§ **What is needed**: Beginning with the line that contains "WMo3Te8 (Pmm2) by", transcribe every line through the end of the entries exactly as written, and reproduce nothing else.

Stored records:
First-principles data

ordered In0.5Al0.5N (P3m1), +1% biaxial strain in the (0001) plane by PBEsol -> perpendicular strain ε_⊥ along the (0001) normal -0.589 %
BiNiY (F-43m), on the lattice of YPtBi by PBEsol (remark: doubtful: the smearing may have much effect on the result) -> lowest zone-center optical phonon frequency (negative if imaginary) 113.9 cm⁻¹
Cl2Se3 (P21/c), -2.4% uniaxial strain along [100] by SCAN -> effective mass of electrons 0.81 m₀
S2Sn, sheet by HSE06 -> calculated minimum direct band gap 2.759 eV
ordered W0.75Mo0.25S2 (Pmm2), +0.8% biaxial strain in the (010) plane by PBE+D3(BJ) -> distance from W to its farthest first-shell neighbor 2.413 angstrom, perpendicular strain ε_⊥ along the (010) normal -0.256 %
SnSi11 (P-4m2), +3% biaxial strain in the (001) plane by GFN1-xTB (tight binding) -> calculated band gap 0.23 eV
Al3As3InSb (Cm) by GW (G₀W₀@PBE) -> calculated minimum direct band gap 1.506 eV
Al2O6PbZr (P4/mmm) by LDA (remark: doubtful: it includes the strain energy of another functional's geometry) -> formation energy per atom -2.90 eV atom⁻¹
PTa (P-6m2) by PBEsol -> density of states within about 0.2 eV of the Fermi energy 0.144 states/eV per atom
Mo2CuNiAl8 (P4/mmm), -1.2% biaxial strain in the (100) plane by r2SCAN -> density of states within about 0.4 eV of the Fermi energy 0.184 states/eV per atom, strain energy E_s 3.401 meV/atom, avg. in-plane stress (+ = tension) -2.670 GPa
CuMnO6Se2 (P21/c) by r2SCAN -> net magnetic moment μ 0.40 μ_B/atom
O6RuSr2Ti (I4/m) by r2SCAN -> density of states within about 0.2 eV of the Fermi energy 0.567 states/eV per atom
spinel MgGa2O4 (Fd-3m) by GFN1-xTB (tight binding) -> volume per atom 11.0 Å^3/atom
LaLuO3 (P3m1), +1.6% biaxial strain in the (0001) plane, other dimensions held by MACE-MPA-0 (machine-learned potential) (remark: without LO-TO splitting) -> maximum zone-center phonon frequency (no LO-TO splitting) 495 cm⁻¹
O4Sn3Zn (P4mm) by PBEsol -> calculated minimum direct band gap 1.554 eV
Cd2S7SeZn6 (P3m1) by PBEsol+D3 -> harmonic mean of the directional hole effective masses 0.544 m₀
GeNi3PtSi3 (Pm), +4.5% biaxial strain in the (010) plane, other dimensions held by PBEsol -> average nearest-neighbor distance 2.374 angstrom, shortest bond length from Ge to its first coordination sphere 2.371 angstrom, distance from Ge to its farthest first-shell neighbor 2.561 angstrom
AlAsGaSb (Pmm2) by HSE06@PBE -> calculated minimum direct band gap 0.935 eV
Al2Ru (I4/mmm), +1% biaxial strain in the (001) plane by PBEsol (remark: without LO-TO splitting) -> maximum zone-center phonon frequency (no LO-TO splitting) 449 cm⁻¹
La2O6ScTi (Fm-3m) by r2SCAN -> calculated band gap 0.00 eV
SSeW (P-6m2), +4.5% biaxial strain in the (0001) plane, other dimensions held by GFN1-xTB (tight binding) -> strain energy E_s 46.63 meV/atom, avg. in-plane stress (+ = tension) 8.536 GPa
O8SiSnZn4 (F-43m), +1.2% shear strain between [110] and [001] by HSEsol -> calculated band gap 3.15 eV
Al3As2Sb (Imm2), +2.4% uniaxial strain along [100], other dimensions held by PBEsol -> strain energy E_s 5.027 meV/atom, applied uniaxial stress (σ > 0 for tension) 2.693 GPa
K4AgAuP2 (C2/m), C2/m order with 33% unlike pairs by PBE (remark: doubtful: it includes the strain energy of another functional's geometry) -> energy per atom referenced to the C2/m-ordered phase with 100% unlike pairs 1.022 meV/atom
B2CoFe2Mn (Cm) by PBEsol -> net magnetic moment μ 0.83 μ_B/atom
willemite-II N4Si3, -1.5% uniaxial strain along [111] by PBEsol -> lattice parameter along the a axis 6.436 angstrom, mass per unit volume 3.495 g cm⁻³, average nearest-neighbor distance 1.739 angstrom, shortest bond length from N to its first coordination sphere 1.737 angstrom, distance from N to its farthest first-shell neighbor 1.749 angstrom, average lateral strain 0.280 %; vs lab value: unstrained N4Si3 (phase not stated): density 3.18 g/cm³ (ceramic, >99% pure)
WMo3Te8 (Pmm2) by rev-vdW-DF2 -> volume per atom 25.7 Å^3/atom
ordered Ge0.3Si0.7 (Cm), -1.2% uniaxial strain along [100] by PBE -> effective mass of electrons 0.26 m₀
CaCu2O4Sr (P4/mmm) by MACE-MPA-0 (machine-learned potential) -> Hill-averaged shear modulus G_H 63.49 GPa, VRH Young's modulus 160.4 GPa, elastic constant C11 250.2 GPa, elastic constant C12 122.2 GPa, elastic constant C13 36.42 GPa, elastic constant C33 172.4 GPa
NbO2 (Fm-3m) by r2SCAN -> volume per atom 10.2 Å^3/atom; vs lab value: NbO2 (I41/a): volume 11.72 Å³/atom (diffraction)
BaO2STi (Pmm2), -1.6% biaxial strain in the (010) plane by MACE-MPA-0+D3(BJ) (machine-learned potential) -> volume per atom 17.1 Å^3/atom
AlGa3In2N6 (Cm) by WC -> calculated band gap 0.96 eV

§ **Response to this exercise**:
WMo3Te8 (Pmm2) by rev-vdW-DF2 -> volume per atom 25.7 Å^3/atom
ordered Ge0.3Si0.7 (Cm), -1.2% uniaxial strain along [100] by PBE -> effective mass of electrons 0.26 m₀
CaCu2O4Sr (P4/mmm) by MACE-MPA-0 (machine-learned potential) -> Hill-averaged shear modulus G_H 63.49 GPa, VRH Young's modulus 160.4 GPa, elastic constant C11 250.2 GPa, elastic constant C12 122.2 GPa, elastic constant C13 36.42 GPa, elastic constant C33 172.4 GPa
NbO2 (Fm-3m) by r2SCAN -> volume per atom 10.2 Å^3/atom; vs lab value: NbO2 (I41/a): volume 11.72 Å³/atom (diffraction)
BaO2STi (Pmm2), -1.6% biaxial strain in the (010) plane by MACE-MPA-0+D3(BJ) (machine-learned potential) -> volume per atom 17.1 Å^3/atom
AlGa3In2N6 (Cm) by WC -> calculated band gap 0.96 eV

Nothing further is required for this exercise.